§ TO DO
Your task is to copy all of the data exactly.

§ GIVEN MATERIAL
-=-=-

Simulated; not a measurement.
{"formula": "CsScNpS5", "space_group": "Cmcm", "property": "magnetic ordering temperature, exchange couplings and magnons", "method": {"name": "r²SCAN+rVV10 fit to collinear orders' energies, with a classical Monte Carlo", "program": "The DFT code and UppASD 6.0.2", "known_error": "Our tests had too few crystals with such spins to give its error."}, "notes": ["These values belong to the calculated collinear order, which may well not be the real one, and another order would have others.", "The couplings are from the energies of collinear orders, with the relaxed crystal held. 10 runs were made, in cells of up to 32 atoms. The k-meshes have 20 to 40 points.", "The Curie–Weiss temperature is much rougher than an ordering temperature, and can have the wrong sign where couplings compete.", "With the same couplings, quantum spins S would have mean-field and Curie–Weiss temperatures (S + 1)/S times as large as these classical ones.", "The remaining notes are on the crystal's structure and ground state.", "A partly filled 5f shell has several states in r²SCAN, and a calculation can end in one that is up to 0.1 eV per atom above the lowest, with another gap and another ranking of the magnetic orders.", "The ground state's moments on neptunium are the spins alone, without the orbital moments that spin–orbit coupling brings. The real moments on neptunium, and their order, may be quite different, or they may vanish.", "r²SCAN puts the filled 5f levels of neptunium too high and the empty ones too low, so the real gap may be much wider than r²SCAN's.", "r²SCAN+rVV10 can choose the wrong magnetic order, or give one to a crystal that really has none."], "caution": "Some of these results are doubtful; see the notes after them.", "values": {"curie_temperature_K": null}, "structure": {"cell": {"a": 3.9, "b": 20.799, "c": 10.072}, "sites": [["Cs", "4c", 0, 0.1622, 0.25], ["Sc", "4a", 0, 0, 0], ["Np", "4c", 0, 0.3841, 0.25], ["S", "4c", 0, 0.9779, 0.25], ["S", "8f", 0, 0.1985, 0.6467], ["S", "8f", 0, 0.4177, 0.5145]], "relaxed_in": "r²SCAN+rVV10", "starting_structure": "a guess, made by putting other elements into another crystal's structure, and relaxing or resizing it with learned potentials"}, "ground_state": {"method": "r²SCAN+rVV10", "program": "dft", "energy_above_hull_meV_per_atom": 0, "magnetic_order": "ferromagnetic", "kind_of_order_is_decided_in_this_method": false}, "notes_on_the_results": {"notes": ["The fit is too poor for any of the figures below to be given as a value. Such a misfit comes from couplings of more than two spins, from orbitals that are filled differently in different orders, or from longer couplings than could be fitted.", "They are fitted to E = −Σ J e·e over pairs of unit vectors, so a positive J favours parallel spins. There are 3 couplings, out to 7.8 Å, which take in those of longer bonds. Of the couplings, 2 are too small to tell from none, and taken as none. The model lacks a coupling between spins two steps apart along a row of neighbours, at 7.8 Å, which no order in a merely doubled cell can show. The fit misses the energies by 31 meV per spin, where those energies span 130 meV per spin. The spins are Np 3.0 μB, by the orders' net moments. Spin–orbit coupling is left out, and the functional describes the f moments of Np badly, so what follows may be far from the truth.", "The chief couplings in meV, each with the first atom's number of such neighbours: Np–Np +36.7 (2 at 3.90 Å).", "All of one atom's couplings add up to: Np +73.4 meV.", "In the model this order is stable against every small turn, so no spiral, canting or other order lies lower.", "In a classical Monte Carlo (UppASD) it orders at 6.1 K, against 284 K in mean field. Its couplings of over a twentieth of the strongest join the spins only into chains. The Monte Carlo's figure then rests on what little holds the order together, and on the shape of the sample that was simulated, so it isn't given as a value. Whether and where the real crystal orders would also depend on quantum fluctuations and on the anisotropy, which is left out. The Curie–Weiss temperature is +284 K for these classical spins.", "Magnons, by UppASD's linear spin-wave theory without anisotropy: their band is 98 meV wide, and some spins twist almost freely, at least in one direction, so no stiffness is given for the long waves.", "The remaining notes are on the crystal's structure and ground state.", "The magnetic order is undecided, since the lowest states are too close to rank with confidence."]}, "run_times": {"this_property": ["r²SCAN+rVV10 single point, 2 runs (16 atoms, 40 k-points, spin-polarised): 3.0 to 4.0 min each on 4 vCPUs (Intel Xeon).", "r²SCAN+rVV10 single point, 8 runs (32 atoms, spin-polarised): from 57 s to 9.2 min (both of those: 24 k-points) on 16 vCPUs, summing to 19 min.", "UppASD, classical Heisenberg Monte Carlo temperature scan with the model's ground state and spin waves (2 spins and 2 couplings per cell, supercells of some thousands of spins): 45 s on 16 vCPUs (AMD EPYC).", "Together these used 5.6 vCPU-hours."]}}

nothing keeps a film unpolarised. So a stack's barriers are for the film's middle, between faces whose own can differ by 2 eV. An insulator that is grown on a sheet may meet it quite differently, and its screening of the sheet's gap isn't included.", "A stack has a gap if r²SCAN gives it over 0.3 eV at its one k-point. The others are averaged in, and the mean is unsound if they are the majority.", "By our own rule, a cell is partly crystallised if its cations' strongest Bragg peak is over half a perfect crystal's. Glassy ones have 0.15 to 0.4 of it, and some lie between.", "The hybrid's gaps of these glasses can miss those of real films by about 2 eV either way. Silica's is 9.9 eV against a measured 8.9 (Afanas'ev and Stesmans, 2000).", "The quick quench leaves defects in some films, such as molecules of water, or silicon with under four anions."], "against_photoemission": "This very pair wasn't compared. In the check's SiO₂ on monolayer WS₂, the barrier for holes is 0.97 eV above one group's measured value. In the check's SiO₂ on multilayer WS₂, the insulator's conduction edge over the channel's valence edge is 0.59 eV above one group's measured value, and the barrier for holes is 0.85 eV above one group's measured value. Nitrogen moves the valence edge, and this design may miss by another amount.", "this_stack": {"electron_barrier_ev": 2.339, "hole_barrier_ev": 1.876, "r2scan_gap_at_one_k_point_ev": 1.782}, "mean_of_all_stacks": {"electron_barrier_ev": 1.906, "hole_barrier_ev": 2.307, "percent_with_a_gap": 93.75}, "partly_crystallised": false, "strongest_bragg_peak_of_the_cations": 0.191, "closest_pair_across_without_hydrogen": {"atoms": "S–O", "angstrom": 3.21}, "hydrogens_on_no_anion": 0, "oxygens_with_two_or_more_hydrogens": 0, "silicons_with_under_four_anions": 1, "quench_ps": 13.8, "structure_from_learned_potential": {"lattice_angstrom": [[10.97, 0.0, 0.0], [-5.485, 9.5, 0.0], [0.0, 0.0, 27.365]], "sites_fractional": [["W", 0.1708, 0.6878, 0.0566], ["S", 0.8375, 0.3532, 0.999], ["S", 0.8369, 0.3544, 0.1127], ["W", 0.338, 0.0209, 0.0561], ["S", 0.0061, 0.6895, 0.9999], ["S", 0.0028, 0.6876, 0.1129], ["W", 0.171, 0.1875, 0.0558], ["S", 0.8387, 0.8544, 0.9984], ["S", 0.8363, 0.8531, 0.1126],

-=-=-

§ RESPONSE FOR THIS EXERCISE
Simulated; not a measurement.
{"formula": "CsScNpS5", "space_group": "Cmcm", "property": "magnetic ordering temperature, exchange couplings and magnons", "method": {"name": "r²SCAN+rVV10 fit to collinear orders' energies, with a classical Monte Carlo", "program": "The DFT code and UppASD 6.0.2", "known_error": "Our tests had too few crystals with such spins to give its error."}, "notes": ["These values belong to the calculated collinear order, which may well not be the real one, and another order would have others.", "The couplings are from the energies of collinear orders, with the relaxed crystal held. 10 runs were made, in cells of up to 32 atoms. The k-meshes have 20 to 40 points.", "The Curie–Weiss temperature is much rougher than an ordering temperature, and can have the wrong sign where couplings compete.", "With the same couplings, quantum spins S would have mean-field and Curie–Weiss temperatures (S + 1)/S times as large as these classical ones.", "The remaining notes are on the crystal's structure and ground state.", "A partly filled 5f shell has several states in r²SCAN, and a calculation can end in one that is up to 0.1 eV per atom above the lowest, with another gap and another ranking of the magnetic orders.", "The ground state's moments on neptunium are the spins alone, without the orbital moments that spin–orbit coupling brings. The real moments on neptunium, and their order, may be quite different, or they may vanish.", "r²SCAN puts the filled 5f levels of neptunium too high and the empty ones too low, so the real gap may be much wider than r²SCAN's.", "r²SCAN+rVV10 can choose the wrong magnetic order, or give one to a crystal that really has none."], "caution": "Some of these results are doubtful; see the notes after them.", "values": {"curie_temperature_K": null}, "structure": {"cell": {"a": 3.9, "b": 20.799, "c": 10.072}, "sites": [["Cs", "4c", 0, 0.1622, 0.25], ["Sc", "4a", 0, 0, 0], ["Np", "4c", 0, 0.3841, 0.25], ["S", "4c", 0, 0.9779, 0.25], ["S", "8f", 0, 0.1985, 0.6467], ["S", "8f", 0, 0.4177, 0.5145]], "relaxed_in": "r²SCAN+rVV10", "starting_structure": "a guess, made by putting other elements into another crystal's structure, and relaxing or resizing it with learned potentials"}, "ground_state": {"method": "r²SCAN+rVV10", "program": "dft", "energy_above_hull_meV_per_atom": 0, "magnetic_order": "ferromagnetic", "kind_of_order_is_decided_in_this_method": false}, "notes_on_the_results": {"notes": ["The fit is too poor for any of the figures below to be given as a value. Such a misfit comes from couplings of more than two spins, from orbitals that are filled differently in different orders, or from longer couplings than could be fitted.", "They are fitted to E = −Σ J e·e over pairs of unit vectors, so a positive J favours parallel spins. There are 3 couplings, out to 7.8 Å, which take in those of longer bonds. Of the couplings, 2 are too small to tell from none, and taken as none. The model lacks a coupling between spins two steps apart along a row of neighbours, at 7.8 Å, which no order in a merely doubled cell can show. The fit misses the energies by 31 meV per spin, where those energies span 130 meV per spin. The spins are Np 3.0 μB, by the orders' net moments. Spin–orbit coupling is left out, and the functional describes the f moments of Np badly, so what follows may be far from the truth.", "The chief couplings in meV, each with the first atom's number of such neighbours: Np–Np +36.7 (2 at 3.90 Å).", "All of one atom's couplings add up to: Np +73.4 meV.", "In the model this order is stable against every small turn, so no spiral, canting or other order lies lower.", "In a classical Monte Carlo (UppASD) it orders at 6.1 K, against 284 K in mean field. Its couplings of over a twentieth of the strongest join the spins only into chains. The Monte Carlo's figure then rests on what little holds the order together, and on the shape of the sample that was simulated, so it isn't given as a value. Whether and where the real crystal orders would also depend on quantum fluctuations and on the anisotropy, which is left out. The Curie–Weiss temperature is +284 K for these classical spins.", "Magnons, by UppASD's linear spin-wave theory without anisotropy: their band is 98 meV wide, and some spins twist almost freely, at least in one direction, so no stiffness is given for the long waves.", "The remaining notes are on the crystal's structure and ground state.", "The magnetic order is undecided, since the lowest states are too close to rank with confidence."]}, "run_times": {"this_property": ["r²SCAN+rVV10 single point, 2 runs (16 atoms, 40 k-points, spin-polarised): 3.0 to 4.0 min each on 4 vCPUs (Intel Xeon).", "r²SCAN+rVV10 single point, 8 runs (32 atoms, spin-polarised): from 57 s to 9.2 min (both of those: 24 k-points) on 16 vCPUs, summing to 19 min.", "UppASD, classical Heisenberg Monte Carlo temperature scan with the model's ground state and spin waves (2 spins and 2 couplings per cell, supercells of some thousands of spins): 45 s on 16 vCPUs (AMD EPYC).", "Together these used 5.6 vCPU-hours."]}}

nothing keeps a film unpolarised. So a stack's barriers are for the film's middle, between faces whose own can differ by 2 eV. An insulator that is grown on a sheet may meet it quite differently, and its screening of the sheet's gap isn't included.", "A stack has a gap if r²SCAN gives it over 0.3 eV at its one k-point. The others are averaged in, and the mean is unsound if they are the majority.", "By our own rule, a cell is partly crystallised if its cations' strongest Bragg peak is over half a perfect crystal's. Glassy ones have 0.15 to 0.4 of it, and some lie between.", "The hybrid's gaps of these glasses can miss those of real films by about 2 eV either way. Silica's is 9.9 eV against a measured 8.9 (Afanas'ev and Stesmans, 2000).", "The quick quench leaves defects in some films, such as molecules of water, or silicon with under four anions."], "against_photoemission": "This very pair wasn't compared. In the check's SiO₂ on monolayer WS₂, the barrier for holes is 0.97 eV above one group's measured value. In the check's SiO₂ on multilayer WS₂, the insulator's conduction edge over the channel's valence edge is 0.59 eV above one group's measured value, and the barrier for holes is 0.85 eV above one group's measured value. Nitrogen moves the valence edge, and this design may miss by another amount.", "this_stack": {"electron_barrier_ev": 2.339, "hole_barrier_ev": 1.876, "r2scan_gap_at_one_k_point_ev": 1.782}, "mean_of_all_stacks": {"electron_barrier_ev": 1.906, "hole_barrier_ev": 2.307, "percent_with_a_gap": 93.75}, "partly_crystallised": false, "strongest_bragg_peak_of_the_cations": 0.191, "closest_pair_across_without_hydrogen": {"atoms": "S–O", "angstrom": 3.21}, "hydrogens_on_no_anion": 0, "oxygens_with_two_or_more_hydrogens": 0, "silicons_with_under_four_anions": 1, "quench_ps": 13.8, "structure_from_learned_potential": {"lattice_angstrom": [[10.97, 0.0, 0.0], [-5.485, 9.5, 0.0], [0.0, 0.0, 27.365]], "sites_fractional": [["W", 0.1708, 0.6878, 0.0566], ["S", 0.8375, 0.3532, 0.999], ["S", 0.8369, 0.3544, 0.1127], ["W", 0.338, 0.0209, 0.0561], ["S", 0.0061, 0.6895, 0.9999], ["S", 0.0028, 0.6876, 0.1129], ["W", 0.171, 0.1875, 0.0558], ["S", 0.8387, 0.8544, 0.9984], ["S", 0.8363, 0.8531, 0.1126],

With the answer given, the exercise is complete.